Some illustrations are indirect in their message. Trumpet Practice from 1967 is a wonderful Rockwell-like scene as a mother stands on a wide front porch, broom in hand, listening intently to her son’s friends on the sidewalk. Her son with trumpet in hand stands “at attention” next to her, his eyes searching for an answer as his three football-clad buddies try to convince her to let him join them for a backyard game. Will she or won’t she let him? Either way, we can tell this boy will keep the 4th Commandment and obey his mother.

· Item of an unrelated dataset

First-principles data

[r2SCAN] Nb4W2Ta3Mo (#38): atomic volume = 17 Å^3/atom
[PBEsol] NbPS (Immm), neutral S-on-P antisite, 30-atom cell, from the pure elements (remark: doubtful: it includes the strain energy of another functional's geometry): energy of formation = 0.2 eV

Family plays a big role in the illustrations. In the 1959 Off to College, at the railroad station a serious-looking young man in striped jacket and bow tie hands car keys to his dad while his mom quietly cries and the collie in their car carefully watches the scene unfolding. His master is off to St. Polycarp, declares the big sticker on his suitcase.
Fathers as well as mothers play an important and equal part in these illustrations. The Wild Sled Ride has a close-up of a father with his thrilled and wide-eyed young son belly-flopping on a hair-raising ride down the slope in a Rockwell look-a-like scene.
In Leaf-Raking, dad rakes while six youngsters jump, and romp, and play in the piles. Mom takes it all in, looking at the scene with an “Oh my goodness!” expression!
The Spirit of Thanksgiving from 1955 captures another affecting scene in which a family of five stands in prayer around the table. The food is meager food. The room is dark. But the picture of the Last Supper on one side of the window and the crucifix on the other side tell us where their hearts are, poor family as they are.
To add to the uplifting illustrations Luberoff’s Thanksgiving Dinner Prayer touches our hearts as we look at an elderly husband and wife, their family grown and gone, who are now alone at the dinner table. Over a small turkey, their heads are bowed reverently in prayer. It’s a very poignant scene.
In a different way, so is Luberoff’s Holly for Jesus. Who can remain indifferent seeing this illustration of a little child bundled in red hood trimmed in white fur and reaching toward a statue of Mary holding her Christ Child? In her white and red mittens she carefully holds a spring of holly, giving it as a gift to the baby Jesus.
One more illustration gives us not only another Rockwell scene but sums up much about the show. In Photo Album Memories, and older husband and wife, he with his arm around her, sit looking over a photo album. We see them surrounded by photos of past family good times they’re reminiscing over.
Their faces beam with these pleasant memories. Ours should, too, for all the scenes which can easily move our sensibilities and hearts.
The show presents nearly 70 rarely-seen examples from the 200-plus originals for Columbia covers in the museum’s collection. The exhibit includes finished covers, studies and even a few pencil sketches, arranged according to the four seasons. The exhibit runs to mid-September, 2016.